Itay Glick (below, right), chief executive of Israel-based Votiro, told iTWire in response to queries that there was a difference between between using old technology and applying bad security practices. This was after iTWire pointed to published evidence that Deloitte was using rather old technology.
The news of the Deloitte breach came to light on 25 September when The Guardian published a detailed report. The company is yet to make a public statement even though the breach is said to have occurred last year and discovered in March this year.
"While I can’t say with certainty what technology and solutions they were (and are) using, I can say that their security practices are outdated and need to improve," Glick said. "As with similar mega breaches that happened during 2017, bad security practices paved the way for attackers rather than sophisticated exploits."
"I don’t have specific details (other than what has been reported online) of the attack," Glick told iTWire. "If the reports are accurate and the attackers got in using stolen administrator credentials, it makes no difference if the platform was of Microsoft, Google, Amazon etc. Stolen credentials will work anywhere (assuming no 2FA is applied, which happens to be the case)."

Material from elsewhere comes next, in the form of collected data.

DFT results

According to LAK ΔSCF on r²SCAN geometries, an O atom (neighbours Zn at 1.92 Å (which has 4 O), Ga at 1.92 Å (4 O), Ga at 1.94 Å (4 O), Zn at 2.40 Å (4 O); 2.75 Å from the defect) at an O vacancy holding one H (charge +1; as H on metal; the missing O was bonded to 2 In and 2 Zn; nearest metals In at 2.0 Å, Zn at 2.2 Å, In at 2.2 Å, Zn at 2.3 Å and Ga at 3.4 Å) in InGaZnO4 (amorphous, low density, 5.24 g/cm³) (remark: not checked against measurements; a learned potential made the glass; without the cell's charged background, about 0.2 eV higher per unit of positive charge) has an O 1s core-level shift (CLS) from the mean O binding energy in the pristine film of 0.72 eV.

## FeCoBi2O6 (space group P1, No. 1)
a test of r2SCAN+U's magnetic order (no splitting calculated) results
average altermagnetic spin splitting (HSE06): 0.000 eV

## NiFeS4 (space group P21/c)
a study of an altermagnet's splitting in HSE06 (with r2SCAN's k-mesh correction) results
remark: from a coarse k-mesh
average altermagnetic spin splitting (HSE06): 0.047 eV

## VFeCuO5 (space group C2/c, No. 15)
a study of an altermagnet's splitting in HSE06 (with r2SCAN's k-mesh correction) results
remark: from a coarse k-mesh
average altermagnetic spin splitting (HSE06): 0.057 eV

## VOHF (space group Cc, No. 9)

But he was quick to agree that Deloitte's apparent policy of remaining close-mouthed about the breach was not the way to tackle such an incident.
"In my view, public disclosure is the best way to deal with these types of things," said Glick whose company has been in business for the last seven years and counts a number of big global businesses among its clients.

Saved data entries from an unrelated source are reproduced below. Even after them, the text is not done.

| formula | space group | functional | enthalpy of formation [eV atom⁻¹] |
|---|---|---|---|
| V2P2O7 | C2/m, #12 | r2SCAN+U | -2.46 |
| PbTi2SnW2O12 | C2, #5 | r2SCAN | -2.45 |
| HfTi4N5 | I4/m | r2SCAN | -1.93 |
| Sm2Hf2O7 | Fd-3m | r2SCAN | -3.83 |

Calculated properties

Formula & Symmetry & Theory & Remark & Magnetic moment per atom [Bohr magnetons per atom] \\
\hline
Cd2Sn2As3P & C2 & hybrid DFT (HSE06) & - & 0.00 \\
Ba$_2$CuO$_3$ & Immm, #71 & r2SCAN+rVV10 & - & 0.00 \\
TbAuBi$_2$ & P4/nmm, #129 & DFT (r2SCAN) & 4f moments left out & 0.00 \\
Ca$_5$Bi$_6$O$_8$Cl$_{12}$ & Immm, #71 & hybrid DFT (HSE06) & - & 0.00 \\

"When important things are left in the dark, it usually implies that there is something to hide. When it’s regarding customer data and private information that has been leaked, more secrets cannot do any good."

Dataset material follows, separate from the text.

LaZn2 in Imma, +1.5% biaxial strain in the (010) plane by AM05 → volume 21.6 Å³/atom; vs experiment: unstrained LaZn2 (Imma): volume 23.00 Å³/atom (diffraction)
C$_{18}$H$_{10}$Te$_4$ in P-1 by r2SCAN+D3(BJ) → volume 13.0 Å³/atom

He said iTWire's assertion that customers were likely to be tied to the firm not merely due to the quality of its business solutions would not hold good when it came to matters of trust.
"As with anything else that requires trust – once it has been eroded, so will customer confidence in the company. Would you keep your money in a bank that’s been known to have security issues? Would you go to a doctor that’s been known to have hygiene problems?" Glick asked.
It was pointed out to Glick that in some Deloitte offices, the ports 445 and 139, common points of attack in Microsoft systems, were exposed to the Internet, and this did not seem to suggest that Deloitte knew a great deal about security.
His response was that security is a matter of actions. "They might know a great deal about security, but they've done very little to make sure they and their vast amount of data are safe, and so it backfired," he said.
"The tip is, which applies to everyone from private people to corporations, don’t wait on security. Most will try to get things going and deal with security later on, but the problem is that often once things are up and running, people will move on to the next item on the list and never deal with security issues."
Glick said security was an ongoing process of staying on top of things, and knowing what hardware, firmware and software were in use, updating and patching regularly and staying up-to-date with current events.
"Embracing the warm feeling of 'it won’t happen to me' is a risk, and the bigger you are the more you have to lose."